That’s the kind of track I want to throw money at with or without a cause, but – yeah, there’s a cause, too. Place: The Netherlands is the latest in a series of electronic music compilations from industry heavyweight Kompakt, together with Air Texture from New York. The pitch: present music from a locale, not just as a sonic flavor, but as a platform for making real social change.

The series already knocked out must-hear gatherings of tracks from Colombia and Georgia (the European one). But its latest installment moves to the Netherlands – speaking of European politics. And it gives you a portrait of the Netherlands that might defy all kinds of biases, aesthetic ones included.

Among other cuts, get lost in the stacatto rhythmic fire of “Fibonacci Konnakol” by B C Manjunath. Or go deep into DJ Bone – the featured track on Bandcamp. Enter the abstract disorientation of blusher (an artist I’ve generally been finding lately). Dim Garden’s “Only You” seems it could drop in the middle of an EBM set for some catastrophic melodramatic theatrics. Or other brain ticklers and muscle stimulants… I could go on.

Maybe it’s no coincidence that political compilations lately have been so good. We’re in a generation of artists who feel urgency to their political cries, and whose outward spiraling production chops need outlets that aren’t only commercial and conformist.

Stream and buy the whole compilation on Beatport —

https://www.beatport.com/release/place-the-netherlands/2752631

or go preorder on Bandcamp:

Preorder now to get this when it arrives on the 15th. I mean, now is the time to do that – others are coming later.

Speaking of DJ Bone and the impact these sorts of benefits can have, Mixmag recently covered his epic ADE fundraiser:

DJ Bone and the power of charity through raving

More on this release – it is also a really special collaboration of two individuals:

Created in collaboration with Jasmin Hoek and Axmed Maxamed.
Jasmin Hoek is a DJ who plays under the name Jasmín. She was born and grew up in the east of The Netherlands, Enschede, and has now made her way to Amsterdam through Antwerp and Utrecht. In Utrecht she still hosts her own radio show on local radio station Stranded FM, as well as on Amsterdam’s Red Light Radio. Since her first club appearance two years ago, she has quickly made her way to the booths of Dutch clubs and festivals. In the past year, she started paving her way internationally with gigs in Berlin and New York.Next to djing she writes about music and club culture for various platforms, using her Gender Studies background as a framework.

​https://soundcloud.com/jasminhoek

Axmed Maxamed is a Queer Diasporic Somali activist, organizer and music nerd. Axmed was born in Xamar, Somalia where he also spent his early years until his family had to flee during the civil war and ended up in the Netherlands via other countries. He spent his formative years in Breda in the south of the Netherlands until he moved to Amsterdam some years ago. In Amsterdam Axmed co-founded Dance with Pride, a queer initiative which aims to re-unify dance music with its queer roots and raise money for grass roots queer initiatives with their fundraiser parties and sales of the Dance with Pride T-shirt. In addition to that Axmed is involved in other queer initiatives, with focus on QTIBPOC. Together with Ladan Maandeeq, Axmed started working on ‘Queer Somali Pasts and Presents: A Storytelling and Archival Project’ which will focus on the lives of Queer Somalis in the diaspora and Somalia, both in the present day and the past. As someone who came to the Netherlands as a refugee and is queer, this cause touches Axmed on a personal level.
------------------------------------------------------------
What you have to do: According to the passage on the Place: The Netherlands compilation, in which city was Axmed Maxamed born?

Supplied records:
------------------------------------------------------------
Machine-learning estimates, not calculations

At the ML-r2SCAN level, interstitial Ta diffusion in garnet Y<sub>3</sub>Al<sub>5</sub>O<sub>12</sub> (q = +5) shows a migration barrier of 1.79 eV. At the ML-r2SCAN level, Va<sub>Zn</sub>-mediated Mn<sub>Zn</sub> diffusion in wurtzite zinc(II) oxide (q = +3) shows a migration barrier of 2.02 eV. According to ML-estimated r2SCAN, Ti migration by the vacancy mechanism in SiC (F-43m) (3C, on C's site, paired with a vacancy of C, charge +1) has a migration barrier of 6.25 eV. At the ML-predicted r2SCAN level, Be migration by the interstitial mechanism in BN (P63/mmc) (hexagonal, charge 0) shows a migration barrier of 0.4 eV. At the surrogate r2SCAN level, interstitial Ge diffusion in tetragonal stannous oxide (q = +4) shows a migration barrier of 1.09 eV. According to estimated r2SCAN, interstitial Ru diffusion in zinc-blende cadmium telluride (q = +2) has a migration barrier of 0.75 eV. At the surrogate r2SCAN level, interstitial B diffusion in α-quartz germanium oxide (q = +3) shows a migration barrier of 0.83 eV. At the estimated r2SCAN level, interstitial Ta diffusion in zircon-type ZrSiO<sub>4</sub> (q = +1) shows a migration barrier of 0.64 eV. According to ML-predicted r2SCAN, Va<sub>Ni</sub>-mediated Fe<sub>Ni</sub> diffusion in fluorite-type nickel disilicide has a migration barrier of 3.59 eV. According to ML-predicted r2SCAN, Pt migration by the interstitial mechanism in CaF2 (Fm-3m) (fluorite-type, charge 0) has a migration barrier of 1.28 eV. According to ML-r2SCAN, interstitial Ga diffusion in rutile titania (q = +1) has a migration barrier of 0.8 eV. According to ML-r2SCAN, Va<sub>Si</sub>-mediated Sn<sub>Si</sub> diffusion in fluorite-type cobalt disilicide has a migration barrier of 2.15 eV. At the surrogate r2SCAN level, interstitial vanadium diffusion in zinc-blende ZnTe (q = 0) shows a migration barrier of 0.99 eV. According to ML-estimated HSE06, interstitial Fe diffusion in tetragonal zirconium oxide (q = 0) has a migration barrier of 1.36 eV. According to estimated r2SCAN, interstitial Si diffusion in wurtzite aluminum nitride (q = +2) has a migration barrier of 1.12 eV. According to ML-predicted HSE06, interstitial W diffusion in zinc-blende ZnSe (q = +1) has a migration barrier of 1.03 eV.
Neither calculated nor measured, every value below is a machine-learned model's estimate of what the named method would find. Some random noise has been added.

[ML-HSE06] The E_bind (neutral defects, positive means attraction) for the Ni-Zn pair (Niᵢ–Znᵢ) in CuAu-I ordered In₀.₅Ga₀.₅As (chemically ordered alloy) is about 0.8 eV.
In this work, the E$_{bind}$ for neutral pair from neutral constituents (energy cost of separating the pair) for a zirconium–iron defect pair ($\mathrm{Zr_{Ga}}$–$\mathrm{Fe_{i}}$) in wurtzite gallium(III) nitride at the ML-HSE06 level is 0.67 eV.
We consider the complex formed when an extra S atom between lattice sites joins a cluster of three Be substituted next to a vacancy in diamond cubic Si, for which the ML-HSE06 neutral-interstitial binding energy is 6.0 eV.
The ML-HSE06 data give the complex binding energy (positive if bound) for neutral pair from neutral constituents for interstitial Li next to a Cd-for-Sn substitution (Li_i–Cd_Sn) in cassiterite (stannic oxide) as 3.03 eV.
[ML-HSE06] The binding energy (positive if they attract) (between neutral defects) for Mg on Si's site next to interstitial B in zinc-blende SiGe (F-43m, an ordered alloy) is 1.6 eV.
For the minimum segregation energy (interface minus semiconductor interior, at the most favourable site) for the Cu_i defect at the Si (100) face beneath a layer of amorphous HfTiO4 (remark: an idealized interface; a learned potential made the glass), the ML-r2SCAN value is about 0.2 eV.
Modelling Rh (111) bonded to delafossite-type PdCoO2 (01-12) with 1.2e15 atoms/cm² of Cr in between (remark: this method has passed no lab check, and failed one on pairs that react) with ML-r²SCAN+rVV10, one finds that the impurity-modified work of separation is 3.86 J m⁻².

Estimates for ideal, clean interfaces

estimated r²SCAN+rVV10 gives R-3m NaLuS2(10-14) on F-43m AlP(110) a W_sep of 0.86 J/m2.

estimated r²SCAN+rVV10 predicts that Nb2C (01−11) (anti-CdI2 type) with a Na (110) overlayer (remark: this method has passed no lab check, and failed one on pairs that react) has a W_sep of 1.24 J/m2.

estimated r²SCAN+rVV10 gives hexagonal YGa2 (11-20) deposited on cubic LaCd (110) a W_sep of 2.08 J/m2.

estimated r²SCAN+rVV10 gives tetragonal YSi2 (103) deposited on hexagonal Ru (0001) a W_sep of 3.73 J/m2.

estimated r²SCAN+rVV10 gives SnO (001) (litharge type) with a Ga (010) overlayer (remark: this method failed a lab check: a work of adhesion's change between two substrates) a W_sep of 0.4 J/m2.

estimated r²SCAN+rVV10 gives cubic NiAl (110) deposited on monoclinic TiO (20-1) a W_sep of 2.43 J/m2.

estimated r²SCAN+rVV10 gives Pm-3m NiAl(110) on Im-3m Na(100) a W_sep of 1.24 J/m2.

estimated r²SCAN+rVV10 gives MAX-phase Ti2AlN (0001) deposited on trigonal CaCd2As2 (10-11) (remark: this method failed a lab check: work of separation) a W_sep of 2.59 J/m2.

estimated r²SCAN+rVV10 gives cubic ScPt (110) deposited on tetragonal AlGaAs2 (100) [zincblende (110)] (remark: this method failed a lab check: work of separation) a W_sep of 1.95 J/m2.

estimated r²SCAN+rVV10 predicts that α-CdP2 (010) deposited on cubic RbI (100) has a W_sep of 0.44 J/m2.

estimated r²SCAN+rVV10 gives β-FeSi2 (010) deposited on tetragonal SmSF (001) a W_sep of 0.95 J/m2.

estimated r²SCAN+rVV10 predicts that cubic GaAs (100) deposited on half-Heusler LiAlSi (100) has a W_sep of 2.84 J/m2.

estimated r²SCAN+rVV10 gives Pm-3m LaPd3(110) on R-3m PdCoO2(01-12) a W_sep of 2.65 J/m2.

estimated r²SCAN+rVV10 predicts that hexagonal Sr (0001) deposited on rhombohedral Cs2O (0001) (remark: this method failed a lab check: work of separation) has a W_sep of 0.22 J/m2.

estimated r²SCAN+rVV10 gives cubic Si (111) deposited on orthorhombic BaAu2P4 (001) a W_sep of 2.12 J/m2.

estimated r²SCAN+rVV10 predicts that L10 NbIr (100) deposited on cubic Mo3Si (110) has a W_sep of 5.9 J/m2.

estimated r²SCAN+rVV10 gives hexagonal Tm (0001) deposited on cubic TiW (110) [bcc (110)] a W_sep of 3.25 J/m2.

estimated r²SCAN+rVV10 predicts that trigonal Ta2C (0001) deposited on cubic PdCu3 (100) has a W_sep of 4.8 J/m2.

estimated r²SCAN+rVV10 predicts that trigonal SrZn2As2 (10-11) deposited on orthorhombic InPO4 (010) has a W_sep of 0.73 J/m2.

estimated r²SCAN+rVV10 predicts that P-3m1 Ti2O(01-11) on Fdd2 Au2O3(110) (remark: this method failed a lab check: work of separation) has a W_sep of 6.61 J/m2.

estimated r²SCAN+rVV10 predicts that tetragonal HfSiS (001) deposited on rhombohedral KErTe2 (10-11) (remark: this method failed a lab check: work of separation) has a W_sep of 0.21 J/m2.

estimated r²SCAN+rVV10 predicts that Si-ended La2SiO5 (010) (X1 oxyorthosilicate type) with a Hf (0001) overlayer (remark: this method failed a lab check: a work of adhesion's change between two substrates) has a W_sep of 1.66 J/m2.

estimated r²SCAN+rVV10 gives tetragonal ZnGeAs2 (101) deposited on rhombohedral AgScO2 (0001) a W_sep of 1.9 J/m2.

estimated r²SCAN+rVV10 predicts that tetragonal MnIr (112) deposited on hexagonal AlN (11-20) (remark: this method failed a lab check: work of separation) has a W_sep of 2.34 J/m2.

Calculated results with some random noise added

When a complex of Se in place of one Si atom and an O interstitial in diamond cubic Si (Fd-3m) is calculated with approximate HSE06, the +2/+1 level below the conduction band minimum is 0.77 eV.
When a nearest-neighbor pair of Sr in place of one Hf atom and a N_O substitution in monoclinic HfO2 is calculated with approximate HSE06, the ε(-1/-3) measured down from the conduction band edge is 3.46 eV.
------------------------------------------------------------
Reply to the exercise: Xamar, Somalia